Here is the new polling chart for the Massachusetts special election:
Massachusetts special election polling, 2010
| Pollster |
Poll Mid-date |
Coakley |
Brown |
| PPP |
Jan 16 |
46 |
51 |
| InsideMedford |
Jan 15 |
41 |
51 |
| Black Rock |
Jan 14 |
39 |
54 |
| ARG |
Jan 13 |
45 |
48 |
| Research 2000 |
Jan 13 |
49 |
41 |
| Suffolk |
Jan 12 |
46 |
50 |
| Rasmussen |
Jan 11 |
49 |
47 |
| Mellman |
Jan 09 |
50 |
36 |
| PPP |
Jan 08 |
47 |
48 |
| UNH |
Jan 04 |
53 |
36 |
| Rasmussen |
Jan 04 |
50 |
41 |
| Mean |
Coakley +1.1 |
46.82 |
45.73 |
Based on a study I conducted of the 143 closet, statewide general elections from 2004-2009, I have been making some bold predictions in the Massachusetts Senate race of late. Even though virtually every other election forecaster has moved this campaign to "toss-up" or "lean Brown" arguing that it is still "lean Coakley."
According to that study, Coakley would still have a 67% chance to win. This is because the final, 15-polling average erred by at least 1.09% in 94 of the 143 elections in the study, and since there are equal chances the polls could be wrong in favor of either candidate. Given how few elections ever come so close to even odds, that is close enough for me to describe the election as a "toss-up."
However, this is a special election, not a general election. Even though some local election officials are seeing signs that turnout will be very high, perhaps it is best not to apply a general election study to this campaign, but instead to use a study of primary and special election results. As such, today I looked at the 37 closest (final polling margin within 18.50%) Presidential primaries in 2008, along with the two general, House special elections in 2009. The study compared Pollster.com's final estimates for those 39 campaigns with the simple polling mean of the last-15 days of those campaigns. Here are the results:
Primary and special election error, 39 campaigns
|
Pollster.com |
Simple 15-day |
| Mean error |
7.03 |
6.41 |
| Median error |
5.76 |
4.80 |
| Closest |
18 |
20 | Two things jump out from this chart. First, the simple, 15-day polling mean again proved slightly more accurate. Second, the error rate from both methods is catastrophic--more150% the error for general elections.

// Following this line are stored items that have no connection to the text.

AuIn2Mg5Pd2 in P4/mbm; r²SCAN; plasma frequency 5.93 eV; rms Fermi velocity 9.01 ×10⁵ m/s; resistivity times mean free path 13.6 ×10⁻¹⁶ Ω m²; lowest plasma frequency 5.90 eV; highest plasma frequency 5.99 eV; resistivity times mean free path along best axis 12.8 ×10⁻¹⁶ Ω m²
Hf2MnRh in P4/mmm; r²SCAN; plasma frequency 4.37 eV; rms Fermi velocity 6.22 ×10⁵ m/s; resistivity times mean free path 16.7 ×10⁻¹⁶ Ω m²; lowest plasma frequency 3.75 eV; highest plasma frequency 5.39 eV; resistivity times mean free path along best axis 11.2 ×10⁻¹⁶ Ω m²
BaGe2Sr in Pmc2_1; r²SCAN; plasma frequency 1.84 eV; rms Fermi velocity 4.14 ×10⁵ m/s; resistivity times mean free path 62.9 ×10⁻¹⁶ Ω m²; lowest plasma frequency 1.35 eV; highest plasma frequency 2.32 eV; resistivity times mean free path along best axis 43.0 ×10⁻¹⁶ Ω m²
Ge2Ni9V in P4/mmm; r²SCAN; plasma frequency 2.00 eV; rms Fermi velocity 1.99 ×10⁵ m/s; resistivity times mean free path 26.5 ×10⁻¹⁶ Ω m²; lowest plasma frequency 1.32 eV; highest plasma frequency 2.26 eV; resistivity times mean free path along best axis 21.4 ×10⁻¹⁶ Ω m²
Ga6Pd4Y in P-6m2; r²SCAN; plasma frequency 5.12 eV; rms Fermi velocity 6.84 ×10⁵ m/s; resistivity times mean free path 14.2 ×10⁻¹⁶ Ω m²; lowest plasma frequency 4.44 eV; highest plasma frequency 6.25 eV; resistivity times mean free path along best axis 9.84 ×10⁻¹⁶ Ω m²
Cu9MgSb2 in R-3m; r²SCAN; plasma frequency 4.04 eV; rms Fermi velocity 6.23 ×10⁵ m/s; resistivity times mean free path 19.8 ×10⁻¹⁶ Ω m²; lowest plasma frequency 3.69 eV; highest plasma frequency 4.66 eV; resistivity times mean free path along best axis 15.4 ×10⁻¹⁶ Ω m²
C3Ge3W2Y4 in C2/c; r²SCAN; plasma frequency 2.14 eV; rms Fermi velocity 2.83 ×10⁵ m/s; resistivity times mean free path 34.3 ×10⁻¹⁶ Ω m²; lowest plasma frequency 1.91 eV; highest plasma frequency 2.27 eV; resistivity times mean free path along best axis 31.4 ×10⁻¹⁶ Ω m²
In2Ti5Zn in I4/mmm; r²SCAN; plasma frequency 2.66 eV; rms Fermi velocity 2.25 ×10⁵ m/s; resistivity times mean free path 19.2 ×10⁻¹⁶ Ω m²; lowest plasma frequency 1.57 eV; highest plasma frequency 3.07 eV; resistivity times mean free path along best axis 15.2 ×10⁻¹⁶ Ω m²
Sn2Zr3 in P4/mbm; r²SCAN; plasma frequency 3.14 eV; rms Fermi velocity 3.32 ×10⁵ m/s; resistivity times mean free path 17.2 ×10⁻¹⁶ Ω m²; lowest plasma frequency 2.81 eV; highest plasma frequency 3.72 eV; resistivity times mean free path along best axis 12.2 ×10⁻¹⁶ Ω m²
Al2CoIr2MnV2 in P-4m2; r²SCAN; plasma frequency 3.25 eV; rms Fermi velocity 3.34 ×10⁵ m/s; resistivity times mean free path 16.2 ×10⁻¹⁶ Ω m²; lowest plasma frequency 3.06 eV; highest plasma frequency 3.34 eV; resistivity times mean free path along best axis 15.1 ×10⁻¹⁶ Ω m²
Ag6BaSn2 in P4/mmm; r²SCAN; plasma frequency 4.79 eV; rms Fermi velocity 8.38 ×10⁵ m/s; resistivity times mean free path 18.7 ×10⁻¹⁶ Ω m²; lowest plasma frequency 4.78 eV; highest plasma frequency 4.80 eV; resistivity times mean free path along best axis 17.9 ×10⁻¹⁶ Ω m²
AgBaO2 in P4/mmm; r²SCAN; plasma frequency 4.26 eV; rms Fermi velocity 8.85 ×10⁵ m/s; resistivity times mean free path 24.0 ×10⁻¹⁶ Ω m²; lowest plasma frequency 0.41 eV; highest plasma frequency 5.21 eV; resistivity times mean free path along best axis 16.0 ×10⁻¹⁶ Ω m²
Au4CuGe in C2/m; r²SCAN; plasma frequency 5.98 eV; rms Fermi velocity 9.13 ×10⁵ m/s; resistivity times mean free path 13.5 ×10⁻¹⁶ Ω m²; lowest plasma frequency 4.39 eV; highest plasma frequency 6.82 eV; resistivity times mean free path along best axis 10.8 ×10⁻¹⁶ Ω m²
Pd5HgSe in P4/mmm; r²SCAN; plasma frequency 2.97 eV; rms Fermi velocity 4.06 ×10⁵ m/s; resistivity times mean free path 26.9 ×10⁻¹⁶ Ω m²; lowest plasma frequency 2.83 eV; highest plasma frequency 3.22 eV; resistivity times mean free path along best axis 26.9 ×10⁻¹⁶ Ω m²
TaFe2Pd8 in C2/m; r²SCAN; plasma frequency 3.06 eV; rms Fermi velocity 3.16 ×10⁵ m/s; resistivity times mean free path 18.9 ×10⁻¹⁶ Ω m²; lowest plasma frequency 2.88 eV; highest plasma frequency 3.27 eV; resistivity times mean free path along best axis 16.3 ×10⁻¹⁶ Ω m²
Ag5Mg4Y in P4/mmm; r²SCAN; plasma frequency 6.31 eV; rms Fermi velocity 8.93 ×10⁵ m/s; resistivity times mean free path 11.7 ×10⁻¹⁶ Ω m²; lowest plasma frequency 5.75 eV; highest plasma frequency 6.57 eV; resistivity times mean free path along best axis 10.5 ×10⁻¹⁶ Ω m²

If this election is more akin to a Presidential primary and a special election for the U.S. House, then Coakley's chances of winning are 56% in my methodology (which is extremely close to Nate Silver's 57% estimate), and only 12% according to Pollster.com's current trendline (Brown +7.9%). That is a clear toss-up on my end, and a strong lean toward Brown at Pollster.com.
Next, I took the comparison a step further Looking only at the 13 campaigns for which Pollster.com used its ''Loess' iterative locally weighted least squares regression" (which it only does with campaigns with eight or more polls), and where Pollster.com differed from the 15-day, simple mean by 2.1% or more, I ran some more numbers:
Primary and special election error, 13 late trending campaigns
|
Pollster.com |
Simple 15-day |
| Mean error |
7.46 |
8.38 |
| Median error |
7.36 |
6.46 |
| Closest |
8 |
5 | These 13 cases compare apparent late-trending campaigns. These are important, because my 15-day simple methodology should miss the late trends (because I weight older polls more heavily) while the more sensitive, Loess regression should better pick up the trend. Although the error rate for both methods is terrible, although there are few cases, and although the simple, 15-day mean does better in terms of median error, the Loess regression still does a slightly better job overall of predicting the final results. In 8 out of 13 cases, putting more weight on later polls through a regression method was more accurate.
Now, it should be noted that there are a couple of famous cases where the simple 15-day mean accurately predicted that an apparent, massive late trend was overstated: the 2008 New Hampshire Democratic primary, and the 2009 New York 23rd special election. In both cases, which happen to be the two most prominent of the 13 in the final "study," the simple 15-day mean picked up a much smaller amount of movement toward Barack Obama and Doug Hoffman respectively. It still predicted the wrong winners (just like everyone else), but the elections were predicted to be very close and the eventual error rate was less than catastrophic.
Add it all up, and the campaign is, from a Democratic perspective, a toss-up at best. My gut, and my research, tells me that it won't be a runaway Scott Brown victory, ala the Pollster.com trendline. If I were to go out on a limb without any hard data, I would drop the Pajamas Media poll, and weight the pre-January 12th polls at only 85% of their value. That shows Coakley by 2.3%. If for no other reason, I like that as a prediction (barring more polls), because it still allows me to be contradictory with everyone else. As an election forecaster, when you are lacking a definitive conclusion, it is best to go against the herd. There is just more of an upside to being right in those cases.
However, even I can't deny that the numbers are improving for Brown seemingly everyday, and that he has a good chance of winning right now.